Facebook CEO Mark Zuckerberg made his first public statement Wednesday following reports thatRepublican campaign operatives obtained data from 50 million users to inform the campaigns of President Donald Trump and other conservative candidates.

In a post on Facebook, the Facebook chief executive reiterated that it demanded the group, Cambridge Analytica, delete data obtained from Facebook users three years ago and detailed further protections it will put in place to protect user data.

“We have a responsibility to protect your data, and if we can’t then we don’t deserve to serve you,” Zuckerberg wrote. “I’ve been working to understand exactly what happened and how to make sure this doesn’t happen again. The good news is that the most important actions to prevent this from happening again today we have already taken years ago. But we also made mistakes, there’s more to do, and we need to step up and do it.”

Cambridge Analytica was officially formed by former Trump advisor Steve Bannon with a $15 million investment from Republican mega-donor Robert Mercer. The goal was to leverage tactics originating at Cambridge University that claimed to predict personality traits and behavior through a process called “psychographic mapping.” Cambridge Analytica hired Russian-American psychology professor Aleksandr Kogan to secure the underlying data necessary to conduct this kind of mapping, which helps campaigns target specific groups.

Kogan created an app called thisisyourdigitallife, which offered Facebook users small payments if they downloaded it and took a personality quiz. The app scraped private information from those 300,000 Facebook profiles, including data from 50 million of their unwitting Facebook friends. In 2014, Facebook updated its platform to limit the amount of data apps could access, which meant Kogan’s app could no longer get data about a user’s Facebook friends unless they too had the app.

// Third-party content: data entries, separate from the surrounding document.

Crystal & Space group & Case & Theory & Remark & Result & observed \\
\hline
Al2O3 & R3m & Zn substituting for Al (6-fold site), 1 in 14 & LDA & doubtful: the moment doesn't fit the electron count, so bands are partly filled on this k-mesh & calculated largest gap near E$_F$ 4.088 eV; calculated energy gap between occupied and unoccupied states 0.000 eV & undoped Al2O3 (α, R-3c): band gap 8.8 eV (300 K) \\
ScCu2InO4 & P-3m1 & N substituting for O (site 1 of 2), 1 in 16 & HSEsol & - & calculated largest gap near E$_F$ 1.453 eV; calculated energy gap between occupied and unoccupied states 0.252 eV; net spin magnetic moment per cell 1 μB; maximum local spin moment 0.348 μB & - \\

First-principles data

[TASK on r²SCAN geometries] cubic zinc telluride (F-43m, cubic), coherent twin boundary with (111) as the twin plane, ortho-twin, one boundary per 36 Å (remark: not checked against measurements; a shift away from the gap comes only from the repetition): computed band gap reduction = -0.002 eV, valence-band offset relative to the perfect crystal (positive when the edge is higher) = 0.005 eV, conduction band offset relative to the perfect crystal (positive upward) = 0.006 eV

Calculated properties

LAK on r2SCAN geometries gives an O atom (bonded to 1 In and 2 Ga at 1.89 to 2.28 Å) in amorphous InGaZnO4 (defect-free, quenched sample 5) (remark: such values missed their lab check; a learned potential made the glass) a nuclear quadrupole coupling constant C_Q of ¹⁷O of 3.35 MHz.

DFT results

Calculations on an O atom (bonded to 3 In and 1 Zn; 2.98 Å from the defect) at interstitial H (charge +1; as a hydroxyl; nearest metals Zn at 2.6 Å, Zn at 2.6 Å, Zn at 2.7 Å, In at 2.9 Å and Ga at 3.1 Å) in amorphous InGaZnO4 generated with a cooling rate of 270 K/ps with HSE06 on r2SCAN geometries (remark: such values missed their lab check; a learned potential made the glass) yield a quadrupole coupling C_Q of ¹⁷O of -3.03 MHz.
| Crystal | Case | Functional | Lowest optical phonon at the zone centre (negative if imaginary) [cm⁻¹] | Mean lattice thermal conductivity at 300 K [W/(m K)] | Lattice thermal conductivity across the c axis at 300 K [W/(m K)] | Lattice thermal conductivity along the c axis at 300 K [W/(m K)] | Mean lattice thermal conductivity at 300 K with a single isotope of each element [W/(m K)] |
|---|---|---|---|---|---|---|---|
| Nowotny–Juza lithium zinc nitride | uniaxial strain ε = +1% along [111] | PET-OMat-S+D3(BJ) (machine-learned potential) | 339.4 | 16.65 | 16.84 | 16.28 | 19.90 |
First-principles data

r2SCAN+rVV10 gives an adatom of Zr on free-standing monolayer 2H-WS2 (remark: such values missed their lab check) a transition level above valence band (+2/+1) of 0.10 eV, a transition level below conduction band (+2/+1) of 1.87 eV and a transition level relative to the vacuum level (+2/+1) of -5.85 eV.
Computed values

PBE+D3 run on trigonal bismuth triiodide (space group P-31m) finished: hole effective mass (harmonic mean over directions) = 1.398 mₑ
DFT (PBE) run on trigonal Tl₉Sb₂AsS₉ (space group P3m1), +3% biaxial strain in the (11-20) plane, other dimensions held (remark: doubtful) finished: m_e* = 0.46 mₑ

First-principles data

disordered RuO2 layer on Ru(0001), with 3.8 OH per nm² (a model of ruthenium's native oxide) versus amorphous SiO2 with 4.1 OH per nm², initial uptake of HfCl4 after the inhibitor bis(dimethylamino)dimethylsilane (100 Pa; a full layer wherever it stays), precursor supplied at 10 Pa by transition-state theory on optB88-vdW//r²SCAN+rVV10 (no better than guessing on published processes) (remark: r2SCAN+rVV10 missed its lab check on sticking probabilities; first steps on ideal surfaces, not a film's selectivity; one patch of a glass that a learned potential made; the slab has a lower form; this approach missed its lab check on selectivity; uptake on SiO2 is rough; uptake on oxidised Ru is rough) => orders of magnitude in uptake-rate ratio, oxidized Ru over SiO2, at 150 °C -0.5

Calculated properties

## YCo3O6 [C2/m], holes
r2SCAN+U + spin-orbit coupling results
S (600 K, doping 1e+18 cm⁻³): 815 μV K⁻¹
S (600 K, doping 1e+19 cm⁻³): 617 μV K⁻¹
S (600 K, doping 1e+20 cm⁻³): 418 μV K⁻¹
S (600 K, doping 1e+21 cm⁻³): 220 μV K⁻¹

## AlGaSeS [P3m1, No. 156]
r2SCAN and r2SCAN+rVV10 results
n (E ⊥ c): 2.533
refractive index for polarisation parallel to the c-axis: 2.200

## SnMg₂GeN₄ [Pmn2₁, No. 31]
DFT (r2SCAN) results
Δa/a0 in percent at a ΔV/V0 of 1%: 0.31
axial strain εb (%) at a volume strain of 1%: 0.34
percent change in lattice parameter c per 1% change in volume: 0.35

## palladium arsenide (Pd₂As) [Cmc2₁, No. 36]
DFT (r2SCAN) results
phonon cutoff energy: 29 meV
{"compound": "Si(100) 2×1 with both atoms of every dimer bearing one Cl", "system": "etch step (*Si)2(*SiCl)Si• + HBr(g) → (*Si)2(*SiCl)SiBr + H(g) (the dangling bond taking Br from HBr), periodic surface cell, 1.18 nm² in area", "method": "HSE06-D3(BJ)//r²SCAN+rVV10", "remark": "not checked against measurements", "initial-state adsorption energy E_ads (negative values indicate binding) [eV]": -0.32, "reaction energy from the separated reactants to the separated products [eV]": 0.21, "E(adsorbed products) − E(separated reactants) [eV]": 0.19, "energy to desorb the gaseous product [eV]": 0.03}
{"compound": "α-cristobalite SiO2(101) with 4.9 single silanols per nm²", "system": "reaction O-SiH2I* + H → O-SiH2* + HI (ligand's removal by a hydrogen atom; following O-H* + SiH2I2 → O-SiH2I* + HI; the grafted Si is bonded to one O of the surface), 1.63 nm² cell", "method": "rev-vdW-DF2//r²SCAN+rVV10", "remark": "not checked against measurements; no other adsorption site was searched", "initial-state adsorption energy ΔE_ads (negative if energetically favourable) [eV]": -0.06}
{"compound": "hydrogen-covered Si(001)-(2×1) surface, apart from the reaction site, with one carbon atom directly underneath that site", "system": "reaction Si2H6(g) → SiH3* + SiH3* (dissociative adsorption) at the two atoms of one dimer (bare Si and bare Si), slab model with a 2.36 nm² lateral cell", "method": "HSE06-D3(BJ)//r²SCAN+rVV10 with a ωB97M-V cluster correction", "remark": "not checked against measurements", "binding energy before reaction (negative if bound) [eV]": -0.61, "E(product) − E(separated reactants) [eV]": -2.80}
{"compound": "otherwise H-passivated Ge(001)-2×1 surface", "system": "reaction SiHCl3(g) → SiHCl2* + Cl* (dissociative adsorption; SiHCl2 goes to the Ge atom and Cl to the Si atom) at the two atoms of one dimer (bare Ge and bare Si), slab model with a 2.56 nm² lateral cell", "method": "HSE06-D3(BJ)//r²SCAN+rVV10 with a ωB97M-V cluster correction", "remark": "not checked against measurements", "binding energy before reaction (negative if bound) [eV]": -0.60, "E(product) − E(separated reactants) [eV]": -2.27}
{"compound": "bare anatase TiO₂(101) surface", "system": "etch step CF4(g) → CF3 (on 1 O) + F (on 1 Ti) (CF4 breaking its C-F bond), periodic surface cell, 1.16 nm² in area", "method": "r²SCAN+rVV10", "remark": "not checked against measurements", "initial-state adsorption energy E_ads (negative values indicate binding) [eV]": -0.32, "energy of the product relative to the separated reactants [eV]": -1.37}
{"compound": "fluorinated m-HfO₂(1̄11), F areal density 18.3 × 10¹⁴ cm⁻²", "system": "ligand transfer F* + SiCl2(CH3)2 → Cl* + SiFCl(CH3)2, which hands Cl to a top Hf atom (originally bonded to 5 F and 3 O), periodic surface cell, 1.31 nm² in area", "method": "rev-vdW-DF2//r²SCAN+rVV10", "remark": "not checked against measurements; the starting site has a lower form; the surface is metastable, as it has a lower form", "initial-state adsorption energy E_ads (negative values indicate binding) [eV]": -0.44, "E(adsorbed products) − E(separated reactants) [eV]": 0.84}
{"compound": "AlN(101̄0) surface terminated by one NH₂ per top-layer Al and one H per top-layer N", "system": "reaction N-H* + TiCl4 → N-TiCl3* + HCl (first ligand exchange), slab model with a 0.93 nm² lateral cell", "method": "RPBE//r²SCAN+rVV10", "remark": "not checked against measurements", "binding energy before reaction (negative if bound) [eV]": 0.03}
{"compound": "otherwise H-covered Si(001)-2×1, with one P atom in the nearest like top site that isn't bonded to the site", "system": "reaction Ge2H6(g) → GeH3* + GeH3* (dissociative adsorption) at the two atoms of one dimer (bare Si and bare Si), no H on P, 2.36 nm² cell", "method": "r²SCAN+rVV10", "remark": "not checked against measurements", "binding energy before reaction (negative if bound) [eV]": -0.55, "E(product) − E(separated reactants) [eV]": -2.70}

Computed values

Calculations on the etch step (*O)3SiBr + H2O(g) → (*O)2SiBr(OH) + *OH (H2O breaking the Si-O back bond) on (101)-oriented α-cristobalite SiO2 with 4.9 single surface silanol groups per square nanometer (in-plane cell area of 1.63 nm²) with transition-state theory on rev-vdW-DF2//r²SCAN+rVV10 (remark: r2SCAN+rVV10 missed its lab check on barriers; a lower path may exist) yield a log10 of the rate of crossing the barrier in s⁻¹ (from the gas at 1 Torr, per free site, 25 °C) of -18.2, a log10 of the rate of crossing the barrier in s⁻¹ (from the gas at 1 Torr, per free site, 250 °C) of -9.7, a log10 of the rate of crossing the barrier in s⁻¹ (from the gas at 1 Torr, per free site, 600 °C) of -5.0, a log10 of the rate constant of crossing the barrier in s⁻¹ (from the adsorbed state, 25 °C) of -16.8, a log10 of the rate constant of crossing the barrier in s⁻¹ (from the adsorbed state, 250 °C) of -4.6 and a log10 of the rate constant of crossing the barrier in s⁻¹ (from the adsorbed state, 600 °C) of 1.9.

Simulation summary

Compound; Symmetry; Theory; Result; measured
Ba₂Pb(OH)₆; R3̄, no. 148; r²SCAN+rVV10; ΔEf -1.69 eV atom⁻¹; -
ordered inverse spinel Mn₂TiO₄; -; r²SCAN+U; magnetic moment 0.00 μ_B/atom; Mn2TiO4 (spinel, Fd-3m): saturation moment per atom 0.0643 μB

Computed values

We ran PBE+D3(BJ) on trigonal ordered Cd₀.₅Zn₀.₅Te (space group P3m1, trigonal) ((0001) biaxial strain, ε = -0.8%) and found that its hole mass (harmonic mean over directions) is 0.222 m_e.
We ran vdW-DF-cx on rhombohedral LaYAl₂O₆ (space group R32, rhombohedral) (remark: doubtful) and found that its hole mass (harmonic mean over directions) is 1.019 m_e.
When orthorhombic ordered Mg₀.₇₅Zn₀.₂₅O (space group Cmmm, orthorhombic) is calculated with PBE (remark: doubtful), the hole mass (harmonic mean over directions) is 1.512 m_e.
When rhombohedral ordered ZnSn₀.₅Ge₀.₅O₃ (space group R3, rhombohedral) (under biaxial strain of +1.6% in the (0001) plane, other dimensions fixed) is calculated with PBEsol (remark: doubtful), the hole mass (harmonic mean over directions) is 3.237 m_e.
We ran PBEsol on MgCdZn2O4 (space group P3m1) (-2% uniaxial strain along [1-100]) and found that its hole mass (harmonic mean over directions) is 0.469 m_e, its energy relative to the unstrained cell is 1.643 meV/atom and its uniaxial stress, positive in tension is -1.896 GPa.
We ran LDA+U on orthorhombic CaPbZrTiO₆ (space group Aem2, orthorhombic) (remark: doubtful) and found that its hole mass (harmonic mean over directions) is 2.849 m_e.
We ran PBEsol on rhombohedral ordered Mg₀.₄Zn₀.₆S₀.₈Se₀.₂ (space group R3m, rhombohedral) and found that its hole mass (harmonic mean over directions) is 0.417 m_e, its shear modulus (Hill average) is 24.60 GPa, its Young's modulus (Hill average) is 65.64 GPa, its elastic constant C11 is 102.6 GPa and its elastic constant C12 is 52.20 GPa.
We ran LDA on tetragonal ordered Zr₀.₅Ti₀.₅O₂ (space group P4̄m2, tetragonal) (remark: doubtful) and found that its hole mass (harmonic mean over directions) is 1.090 m_e.
When tetragonal CdSnO₂ (space group P4mm, tetragonal) is calculated with TASK, the hole mass (harmonic mean over directions) is 0.755 m_e.
We ran PBE on HfWO5 (space group Pmn21) (remark: doubtful) and found that its hole mass (harmonic mean over directions) is 3.098 m_e.
When monoclinic NbVO₅ (space group Cm, monoclinic) is calculated with LAK, the hole mass (harmonic mean over directions) is 2.066 m_e.
When InAl3P4 (space group P3m1) (+3% biaxial strain in the (11-20) plane) is calculated with rSCAN, the hole mass (harmonic mean over directions) is 0.363 m_e.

Ga4Al3As7 (space group No. 160) by PET-MAD-S 1.6 (machine-learned potential) → lowest zone-center optical phonon frequency (negative if imaginary) 35.22 1/cm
Calculated properties

[DFT (r2SCAN)] LuAcBe2Si2 (P63/mmc): bulk modulus = 86 GPa
[DFT (r2SCAN)] NiAs-type molybdenum mononitride (P63/mmc): bulk modulus = 373 GPa; vs experiment: MoN (δ, hexagonal): bulk modulus = 345 GPa
[DFT (r2SCAN)] MoAl5B3C (P3m1): bulk modulus = 139 GPa
[DFT (r2SCAN)] Li3AlN2 (I-42d): bulk modulus = 112 GPa
[DFT (r2SCAN)] VBe2 (Fd-3m): bulk modulus = 161 GPa
[DFT (r2SCAN)] BaLa2O4 (Fd-3m), spin-unpolarized: bulk modulus = 93 GPa
[r2SCAN+rVV10] AuW2S4Br (Pmc21): bulk modulus = 42 GPa
[DFT (r2SCAN)] NbFeB (P-62m): bulk modulus = 239 GPa
[DFT-PBE] ErCoSn (Pnma): bulk modulus = 99 GPa
[DFT (r2SCAN)] MoSi2-type Zr2Pd (I4/mmm): bulk modulus = 130 GPa
[DFT (r2SCAN)] NiGaO(PO4) (C2/c): bulk modulus = 174 GPa
[DFT (r2SCAN)] rhombohedral bismuth ferrite: bulk modulus = 109 GPa; vs experiment: bulk modulus = 100 GPa (powder, synchrotron XRD in a diamond anvil cell at room temperature)
[r2SCAN+rVV10] Na6Mg(SO4)4 (P21/c): bulk modulus = 46 GPa
[DFT (r2SCAN)] ScSbTe (P4/nmm), spin-unpolarized: bulk modulus = 68 GPa
[DFT (r2SCAN)] ZrCd2Tl (P4/mmm): bulk modulus = 86 GPa
[r2SCAN+U] thortveitite-type manganese pyrophosphate: bulk modulus = 126 GPa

| Crystal | System | Method | Remark | Result |
|---|---|---|---|---|
| aqueous H₂O₂/H₃O⁺ oxidation of the Ge-Si bond in the SiGe model cluster GeH₂(SiH₃)-SiH₃ | 3 additional explicit water molecules, 1 M preassociated etchant, single-step oxidation | ωB97M-V/C-PCM//B3LYP-D4 | this method missed its lab check; the change with temperature is unreliable; probably too high, as this functional overestimates saddles with a long O-O bond; ωB97M-V's barriers for Ge and SiGe are far above those from measured etch rates | per-bond log10 TST rate (rate in s⁻¹) for 1 M preassociated etchant at T = 80 °C -9.0 |
| 4H-carborundum | phosphorus atom occupying a silicon lattice site neighboring a nitrogen atom occupying a carbon lattice site (P_Si–N_C), lowest formation energy configuration for each q | DD-r²SCAN | the pair may not be bound; not checked against measurements | V_rel (q = +2, EF = VBM) -4.8 Å3; relaxation volume in charge state +2 with the Fermi level at the conduction band minimum -3.9 Å3; biaxial strain coefficient of the formation energy ((001) plane, tensile strain positive) in charge state +2, Fermi energy at the valence-band maximum 56 meV/%; strain sensitivity of the defect formation energy under [100] uniaxial tensile stress, signed minimum over orientations (q = +2, Fermi level at VBM) 21 meV/%; max ∂E_form/∂ε for [100] uniaxial stress, tension positive, maximum taken over orientations, charge state q = +2, εF = VBM 23 meV/% |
Simulation summary

ordered Sn₀.₃₇₅Ge₀.₆₂₅ [P4̄m2, No. 115], Sb_Ge (next to 2 Ge and 2 Sn), 1 in 20 by optPBE-vdW => density of states N(E) averaged over approximately EF ± 0.4 eV 0.137 states/eV per atom
Hf3Rh2In3 [P31m], Zn substituting for In, 1 in 18 by HSE06 => density of states N(E) averaged over approximately EF ± 0.4 eV 0.351 states/eV per atom
Cu₂Ge₂Np [I4/mmm, No. 139], Ni_Cu, 1 in 10 by GGA-PBEsol (remark: doubtful) => density of states N(E) averaged over approximately EF ± 0.4 eV 1.461 states/eV per atom, spin polarisation near the Fermi level 80.06 %, net μ_spin per cell 19.06 μ_B
AgNi₂Te₃ [P3̄m1, No. 164] by r2SCAN+rVV10 => density of states N(E) averaged over approximately EF ± 0.4 eV 0.316 states/eV per atom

DFT results

formula	symmetry	functional	r2SCAN gap with the coupling [eV]
Na5SiAs3	P2_1/c	r2SCAN+SOC	1.39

Facebook says it removed Kogan’s app and demanded the data be destroyed in 2015 when the company learned that user information had been passed along to political operatives. Last week, Facebook was confronted with reports from The Guardian, The New York Times and Channel 4 saying that Cambridge Analytica may have not deleted that data. Its response was to immediately ban Cambridge Analytica from the platform. The group claimed it deleted data and agreed to an audit from a Facebook-hired firm to confirm that.

“This was a breach of trust between Kogan, Cambridge Analytica and Facebook,” Zuckerberg wrote. “But it was also a breach of trust between Facebook and the people who share their data with us and expect us to protect it. We need to fix that.”

Going forward, Zuckerberg writes that Facebook will look into all apps that had access to large swaths of user data before the 2014 platform change and conduct an audit of any suspicious circumstances. The company will further limit how much user data apps can access by removing access to profiles that haven’t used an app in three months and cutting back on the permissions users give to apps to only name, profile picture and email address.

Facebook will add a tool at the top of its News Feed in the next month that shows users which apps they are using and make it easy to remove permissions.

“I started Facebook, and at the end of the day I’m responsible for what happens on our platform,” Zuckerberg wrote. “I’m serious about doing what it takes to protect our community. While this specific issue involving Cambridge Analytica should no longer happen with new apps today, that doesn’t change what happened in the past. We will learn from this experience to secure our platform further and make our community safer for everyone going forward.”

Zuckerberg will be on CNN’s Anderson Cooper 360 at 6 p.m. Pacific to discuss the situation.